Friday, June 25, 2010

2010 Midterms: An Electoral Bloodbath in the Making

Based on a spate of recent polls I conclude that if the 2010 midterm elections were held now Democrats would lose the House, the Senate, and crucial gubernatorial races - marking a dramatic turn of fortune since January of 2009.

Consider:
  • Three current national polls have President Obama underwater with an approval rating lower than his disapproval rating and all three have his approval rating at 45%.
  • Republicans are tied or leading on the generic ballot questions - something that last happened in 1994.
  • A recent NPR survey of the most competitive House races identified 70 and Democrats held 60 of those and trailed the GOP badly in the generic ballot.
  • Senate races that should be safe bets for Democrats in Washington, California, Oregon, and Illinois are all competitive (tied) - while Republicans are vulnerable in only one state - North Carolina.
  • Gallup recently reported that a record number of Americans believe that the Democratic party is "Too Liberal."
  • Congress has an approval rating of 20% and Gallup reports that "in the five midterm elections in which Congress' approval ratings at the time of the election were below 40%, there was an average net change in seats of 29 from the president's party to the opposition."
  • In the reliably Blue state of Maryland, incumbent Democratic governor Martin O'Malley has been losing ground against former governor Bob Ehrlich and is now tied with him.
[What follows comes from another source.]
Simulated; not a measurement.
{"formula": "Sr4N2ClF", "space_group": "R-3m", "property": "relaxed structure and formation energy", "method": {"name": "r²SCAN", "program": "dft", "known_error": "On compounds other than oxides and halides in our tests, it missed measured formation enthalpies by 0.06 eV per atom and volumes by 1.6% on average. Its competing phases and elements may have used any of our builds. Put on one zero, their energies agreed within 0.13 meV per atom in nine of ten, but about one magnetic run in fifty ended in another state."}, "notes": ["A learned potential took the relaxation's first steps, and DFT finished it. No distortion of lower symmetry was looked for, except any that an order of spins or orbitals brings, so the crystal may be unstable against one.", "The hull is built from a list of measured and predicted phases of these elements, in the same method. Most of those were relaxed by a learned potential and then loosely by DFT, which in a few left the potential's cell as it was.", "A label such as Sr1 counts that element's sites, in the structure's order.", "Our list of phases has no other structure of this formula, so none was compared.", "The gap in r²SCAN is typically 20 to 30% too narrow, by our tests."], "values": {"formation_energy_eV_per_atom": -1.873, "energy_above_hull_meV_per_atom": 4, "cohesive_energy_eV_per_atom": 4.24, "band_gap_eV": 2.11, "gap_is_direct": false, "least_direct_gap_eV": 2.22, "density_g_per_cm3": 4.31, "volume_Å3_per_atom": 20.87, "magnetic_order": "none", "dimensions_of_bonding": 3, "is_polar": false, "nearest_neighbours_Å": {"Sr–N": 2.59, "Sr–F": 2.77, "Sr–Cl": 3.12}, "neighbours": {"Sr1": "3 N at 2.59 Å and 3 F at 2.77 Å [SrN₃F₃ octahedron, angles 88 to 95°]", "Sr2": "3 N at 2.59 Å and 3 Cl at 3.12 Å [SrN₃Cl₃ octahedron, angles 76 to 95°]", "N": "6 Sr at 2.59 Å", "Cl": "6 Sr at 3.12 Å", "F": "6 Sr at 2.77 Å"}, "shortest_distances_of_other_pairs_Å": {"Sr–Sr": 3.49}, "lowest_mixture_of_other_formulas": [{"formula": "Sr2NCl", "space_group": "R-3m", "share_of_atoms": 0.5, "formation_energy_eV_per_atom": -1.68, "structure_is_from": "the Materials Project"}, {"formula": "Sr2NF", "space_group": "R-3m", "share_of_atoms": 0.5, "formation_energy_eV_per_atom": -2.072, "structure_is_by_analogy": true}], "energy_above_that_mixture_meV_per_atom": 4}, "structure": {"cell": {"a": 3.831, "c": 39.414}, "sites": [["Sr", "6c", 0, 0, 0.1244], ["Sr", "6c", 0, 0, 0.3891], ["N", "6c", 0, 0, 0.2433], ["Cl", "3a", 0, 0, 0], ["F", "3b", 0, 0, 0.5]], "relaxed_in": "r²SCAN", "before_relaxation": {"source": "a calculated one, made by putting other elements into a structure from the Materials Project or the Crystallography Open Database and relaxing it with the learned potential PET-OMat", "space_group": "R-3m", "cell": {"a": 3.856, "c": 39.931}, "sites": [["Sr", "6c", 0, 0, 0.1237], ["Sr", "6c", 0, 0, 0.3889], ["N", "6c", 0, 0, 0.2436], ["Cl", "3a", 0, 0, 0], ["F", "3b", 0, 0, 0.5]]}}, "notes_on_the_results": {"notes": ["Through its 3 N and 3 F, Sr1 shares edges with 12 Sr, and corners with 6 Sr (Sr–N/F–Sr 180°). Through its 3 N and 3 Cl, Sr2 shares edges with 12 Sr, and corners with 6 Sr (Sr–N/Cl–Sr 180°).", "The formation energy is relative to fcc Sr (ferromagnetic in r²SCAN, unlike the real metal; the moments lower that metal by about 8 meV per Sr atom), N₂ molecules, Cl₂ molecules and F₂ molecules.", "No moments survive from a start with parallel spins.", "The band gap is indirect, from the zone-boundary point k = (0, 0.5, 1) to Γ. The least direct gap lies at the zone-boundary point k = (0, 0.5, 1). Here k is in the reciprocal axes of the conventional cell."]}, "run_times": {"relaxation_and_ground_state": ["The learned potential PET-MAD, first guess at the structure, which DFT may not use (8 atoms): 14 s on 4 vCPUs (AMD EPYC).", "r²SCAN single point, 2 runs (8 atoms): 7 s (64 k-points, spin-polarised) and 9 s (256 k-points) on 4 vCPUs (Intel Xeon).", "r²SCAN relaxation (8 atoms, 64 k-points, 5 steps): 11 s on 4 vCPUs (Intel Xeon).", "r²SCAN single point with band energies, 2 runs (8 atoms, 64 k-points): 7 s (bands at 8 k-points) and 11 s (bands at 59 k-points) on 4 vCPUs (Intel Xeon).", "Together these used 3.9 vCPU-minutes."]}}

The last time Republicans did well statewide in Maryland were in te strong national Republican years of 1994 and 2002.
  • Last, Gallup reports that since 2008, the percentage of Americans identifying themselves as conservative has risen 5 percentage points to 42 percent, while the number of liberals has dropped 2 points to 20 percent. If that figure remains through the end of the year, "it would represent the highest annual percentage identifying as conservative in Gallup's history of measuring ideology..."
Considered collectively these data point to a very unhappy electorate and a very dangerous election cycle for Democrats. If this pattern holds (and it has for more than 9 months now) Democrats will lose the House, the Senate, and a substantial number of governorships - and redistricting in key states like Ohio and Pennsylvania will be overseen by Republican governors.

Today's New York Times includes a report that Democrats see a "glimmer of hope" in key states where the economy has been recovering more quickly, but the article reads more like wishful think on the part of the author and Representative Chris Van Hollen, chairman of the Democratic Congressional Campaign Committee.